Horne: Well, there’s a lot to talk about, unfortunately, in this case.
Sargent: Well, you’re perfect for this topic. So let’s get into it. We just learned that Donald Trump made some sort of offer to the Iranians in hopes of getting a ceasefire—some sort of 15-point plan. But Iran has rejected Trump’s offer. There do appear to be some sort of back-channel talks going on, but it’s unclear who’s talking to whom. What does seem clear is that Trump really wants to get out of this, but that that’s turning out to be really hard. Emily, can you bring us up to date on where the war stands and explain why it’s hard for Trump to find a way out?
Horne: So you said a word in that summary—”unclear”—that unfortunately is, I think, the perfect word to describe the current state of play. One of the things that makes this a very difficult situation for the American public to try to understand is that, frankly, we cannot trust the information that the White House and the Pentagon are putting out about this war.

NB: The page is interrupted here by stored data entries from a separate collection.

Estimates, from a fitted model

ML-estimated c lattice parameter [Å]:
Ti5AlBi2 (No. 140) 5.09
I4/mmm K3FeF6 11.41
P4/nmm TbSrAsO 14.02
Ba2Re6Se1.76S9.24 (No. 167) 14.15
La0.95Bi0.05Co1.91As2 (No. 139) 11.09
P-421m La2Zn2GeO7 5.58
P4/nmm HfGe2Cu 9.15
Mg2NCl0.95I0.05 (No. 166) 23.34
Yb2Be2SiO7 (No. 113) 5.20
P42/nnm Au10EuPd2 6.34
Li5TbMo4O16 (No. 88) 10.04
Rb2KCu2S4 (No. 132) 14.00
RbCdAs (No. 194) 9.27
MgZrSi3S9 (No. 188) 10.42
BaIrGe (No. 129) 9.80
Cr2GdGeSi (No. 139) 10.15
NiPdF6 (No. 148) 14.57
I2La2S5Sr3 (No. 139) 22.49
Cd4RuO6 (No. 167) 11.41
Pr10Ga8O3 (No. 191) 7.94
NaAsS3 (No. 136) 12.76
Be2CdSb2 (No. 156) 6.93
NaGa(SO4)2 (No. 150) 9.32
I41/amd LuNi7O3 8.70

Properties predicted by machine learning

compound	method	energy per unit interface area [J/m²]
HfRh on GaP(110)	ML-r2SCAN	0.33
LaOs2 on ZnO(000-1)	ML-r2SCAN	-4.34
Pt3Sn contact on SiGe (110)	ML-r2SCAN	-0.92
GdSi contact on AlGaSb2 (110)	ML-r2SCAN	0.17
Pd2B contact on ZnSe (110)	ML-r2SCAN	0.91
TaGe2 on CdS(0001)	ML-r2SCAN	0.98
ScIn3 contact on CdSe (0001)	ML-r2SCAN	-0.50
Zr3Ga2 contact on GaN (0001)	ML-r2SCAN	-0.23
AuCu contact on Si (100), with O segregated at the interface	ML-r2SCAN	-0.12
TiCu contact on CdZnTe2 (110)	ML-r2SCAN	0.35
La3In contact on Si (100), with N segregated at the interface	ML-r2SCAN	-1.21
LaC2 contact on GaN (0001)	ML-r2SCAN	0.71
ErAu contact on 6H-SiC (000-1)	ML-r2SCAN	1.53
Nb contact on β-Ga2O3 (010)	ML-r2SCAN	-0.50
Fe3Pt contact on GaSb (110)	ML-r2SCAN	1.50
La2Ni3 contact on InGaAs2 (001)	ML-r2SCAN	-2.02
TiRh3 contact on BP (001)	ML-r2SCAN	0.93
Sc5Si3 contact on Si (100), with Sc segregated at the interface	ML-r2SCAN	0.52
VNi2Ga contact on AlGaAs2 (001)	ML-r2SCAN	0.79
Zr2Rh contact on AlGaSb2 (001)	ML-r2SCAN	0.01
Ti3SiC2 contact on 4H-SiC (0001)	ML-r2SCAN	0.41
Sb on GaAs(110)	ML-r2SCAN	0.61
Rh2P contact on ZnS (110)	ML-r2SCAN	1.29
Pb contact on BeTe (001)	ML-r2SCAN	0.34
TiCu contact on Si (110)	ML-r2SCAN	-0.30
Nb3In contact on AlGaN2 (000-1)	ML-r2SCAN	0.24
La2Sb contact on N-terminated diamond (110)	ML-r2SCAN	4.18
NbH2 on InGaP2(001)	ML-r2SCAN	0.68
NiGe contact on O-terminated diamond (100)	ML-r2SCAN	-1.12
GdB6 contact on AlGaN2 (0001)	ML-r2SCAN	1.26
ZrC contact on CdZnTe2 (110)	ML-r2SCAN	0.71
YSe on CdZnTe2(001)	ML-r2SCAN	-0.47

When President Trump says that the Iranians have agreed to talk and the Iranians say they haven’t, it’s really difficult to know who is telling the truth. And as an American, that really alarms me—that I have to acknowledge that while I will never trust what the Iranians are saying, I can’t trust what the commander in chief is saying here either.
That’s pretty alarming for all of us. We still don’t have a consistent definition of what success looks like. We still don’t have a consistent explanation for why—whatever the U.S. aims are—they appear to be very different from those of the Israeli government. We still don’t have a description of what a diplomatic off-ramp could even look like. So there’s just so much that we don’t know and that we have never really known about what this war is about or why we’re undertaking it at this particular moment.
I think a good question for reporters to be asking when they’re in those briefing rooms—and a press secretary or spokesperson says victory is nigh or success is at hand—is, okay, well, remind me: what is your definition of success? What does victory look like according to this administration, and how will you know when you have achieved those objectives? Don’t just give them the easy win of declaring mission accomplished.
Sargent: Let’s listen to White House press secretary Karoline Leavitt for a bit. Here she is after being asked whether Trump will be able to get our allies behind whatever he negotiates with Iran, or whatever the outcome is at the end of the day.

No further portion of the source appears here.